Front, where the wool comes out cleaner - notice the spikes for the picking

I don’t know who was more excited, Norm or I. He was thrilled by my reaction, that is for sure!

How exciting! More tools for spinning! More fiber “stuff!” Can’t ever have too much, can you?

Glenda, I suppose Norm told your folks and they told you!

Have a beautiful day – it’s more beautiful now that I KNOW what “it” is!!

What IS it?

Monday morning, Candy and I headed to the Cities for a couple of days of fun and frolic with Joy and the girls. We packed up our spinning wheels, some knitting and fleece.
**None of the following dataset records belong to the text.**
Simulation summary

Calculations on P6/mmm YGa2(0001) on R-3m CdCN2(01-12) with r2SCAN+rVV10 yield a smallest cross-interface atomic separation of 2.33 angstrom and an interface dipole of 0.439 eV.
With r2SCAN+rVV10 with HSE06 band edges, we obtain for the Ho2O2Se(0001) (P-3m1)/Ca4As2O(001) (I4/mmm) heterointerface (remark: 4f levels left out) a VBO (film relative to the substrate) of -0.904 eV and a CBO (film relative to the substrate) of 0.199 eV.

[DFT (r2SCAN)] Ga2InIr3 [P4/mmm], (001) facet: specific surface energy = 1.35 J/m²
[DFT (r2SCAN)] CuBa2O4 [I4/mmm]: rigidity modulus = 48 GPa, tensile modulus = 123 GPa
[the study of a defect (r²SCAN, against HSE06's band edges)] Sc3YO6 [Ia-3], Sn_Y defect: defect formation energy E_f (EF at midgap, most favorable chemical potentials) = -0.28 eV
[DFT (r2SCAN)] FeHfGe2 [Pbam]: rigidity modulus = 82 GPa, tensile modulus = 206 GPa
[DFT (r2SCAN)] Sb(TeO3)Cl [Pnma], (100) surface: r2SCAN E_ads(H2, molecular) = -0.06 eV
[DFT (r2SCAN)] Y2AlTe [R-3m]: formation energy per atom = -0.92 eV per atom
[DFT (r2SCAN)] GaBi12O20 [I23], (301) facet: specific surface energy = 0.48 J/m²
[r²SCAN+DMFT at 600 K with J = 1.05 eV and a fixed double counting, paramagnetic] Th6MnTl2 [P-62m], j: 1.05, double counting: fixed, kelvin: 600: paramagnetic DMFT band gap = 0.0 eV, maximum persistent local moment μ_loc (one Cartesian component, paramagnetic DMFT) = 1.62 μ_B, largest equal-time local moment along one axis in DMFT = 2.67 μ_B
[hybrid DFT (HSE06)] cubic Si3N4: HSE06 Fermi surface complexity factor for electrons = 2.3, effective mass m* of electrons along the axis of smallest mass from the HSE06 hybrid functional = 0.40 mₑ, largest principal electron effective mass (HSE06) = 0.40 mₑ, HSE06 minimum direct CB1–CB2 splitting near the CBM = 0.01 eV, assured electron complexity factor (HSE06) = 2.3, assured HSE06 electron DOS effective mass = 0.69 mₑ
[DFT (r2SCAN)] Al5IrSc [P4/mmm]: rigidity modulus = 74 GPa, tensile modulus = 183 GPa
[r²SCAN+U, at the ground state's structure] LaB3O6 [C2/c]: estimated energy of the trivalent cerium 5d state below the bottom of the conduction band = 0.89 eV
[DFT (r2SCAN)] CaAg2 [Imma]: ρ_calc = 6.15 g/cc, energy above the lowest-energy combination of other phases = -27 meV per atom, cohesive energy Ec = 2.89 eV per atom, total DOS at the Fermi energy = 0.35 per eV per atom
[r²SCAN+rVV10] VZnBaF7 [P21/c]: volume = 12.9 Å3/atom
[DFT (r2SCAN)] CuSc2Si2 [C2/m]: rigidity modulus = 75 GPa, tensile modulus = 184 GPa
[DFT (r2SCAN)] SiB6 [R-3m]: ρ_calc = 2.38 g/cc, energy above the lowest-energy combination of other phases = 72 meV per atom, cohesive energy Ec = 5.93 eV per atom, total DOS at the Fermi energy = 0.22 per eV per atom; vs expt.: SiB6 (Pnnm): density = 2.43 g/cm³ (theoretical density)
[DFT (r2SCAN)] D03 WTa3 [Fm-3m], P_i defect: single-atom phosphorus binding energy in the host = -0.97 eV, effective volume of one added phosphorus atom = 19.7 Å3, M_tot(host cell + one P atom) − M_tot(host cell) = 0.00 μ_B
[derived from HSE06, and from the study of doping limits (r²SCAN+rVV10, against HSE06's band edges)] Hg2Cd2ZnTe5 [I-4m2]: energy difference between the n-type and p-type doping limits = 1.33 eV
[r²SCAN, at 300 K with vibrations] orthorhombic ScGdO3: r2SCAN volume at 300 K including vibrational effects = 12.64 Å3/atom; vs expt.: volume = 12.47 Å³/atom (diffraction)
[r²SCAN+rVV10] LiMnC2O6 [P-1]: volume = 9.1 Å3/atom
[r²SCAN+rVV10] Ga2GeTe [I-42d]: particle elongation (Gibbs–Wulff construction) = 1.04, equilibrium crystal shape (ECS) flatness = 1, Wulff area fraction of the main facet family = 38 %, weighted surface energy of the Wulff shape = 0.76 J/m², energy of formation of a 5 nm nanocrystal = -0.070 eV per atom, equilibrium morphology sphericity = 0.96
[DFT (r2SCAN)] Ir3Co [Pm-3m]: bulk modulus K = 318 GPa
[DFT (r2SCAN)] CuTbOS [P4/nmm] (remark: 4f levels left out): calculated electronic band gap = 1.95 eV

I took my double treadle, “Bonnie,” Candy took her new double treadle, “Belle.”

We surprised the girls – Joy hadn’t told them we were coming (they LOVE surprises) and they were so excited they were bouncing off the walls.

Most of the day we spent spinning or weaving (Jessica finished a table runner that I forgot to take pictures of) or knitting. Joy taught Candy how to do the “magic loop” to knit two socks at the same time on a circular needle. She helped me set up and start a stocking cap on a circular needle.

Bitty spun on “Minnie Mouse,” the antique ship’s wheel that she uses but I let her ply on “Bonnie.” Bubba did some spinning on Joy’s Ashford Traveler (don’t know what she has named her); Bubba’s spinning is getting much better. Soon she will match Bitty in quality. And Bubba is getting VERY good.

Maple's wool, dyed peach and blended with natural, combed for spinning

Wool in bobbin - see the cream and peach blend?


Talking business
Tuesday afternoon we went to a fancy second hand store and Joy and Candy both bought quite a few sweaters. The sweaters are 100% wool (Candy found a casmire that is heavenly soft); they plan on “frogging” them for the yarn.

“Frogging,” dear children (for those of you who don’t know) is the simple act of ripping out knitted or crocheted items. You can frog something that has gone wrong (my first hand warmer this year has been frogged and re-started 3 times). Or you can frog a sweater or any other knitted item to use the yarn. Our plan (Candy and Joy’s, actually – I just agree to what ever they think of) is to take whatever yarn is not used by any of us and sell it as “recycled” yarn. It will be 100% wool, washed and probably plied to make it easier to knit or crotchet with.

Where there's smoke, there's fire

Ken uses the leave blower to add to the fire

On Wednesday morning, Candy and Joy packed the van as Norm was having us bring SOMETHING back that is a surprise for me. I can’t figure it out, quite. Norm had Ken and Joy get it, sent an envelope to Joy (assuming it was the money) and the package was covered with a blanket and wrapped in cardboard so that I can NOT see what it is. So I suffered all the time at Joy’s and all the time going home. But does Norm let me see what it is when I get home? NOOOooooooo! It’s packed away in the shop and he has to “clean” it before I can see it. Frustration!

The box in the left corner is the "thing" - so, what IS it?

But, in spite of that frustration, the days with Joy was wonderful. We got ideas on how to do things, talked over other ideas and just enjoyed a fiber time with loved ones.

It’s an overcast day, but still warmish for Minnesota – it’s in the low 40s and likely to stay that way all day. So it’s a beautiful day – you have a beautiful day!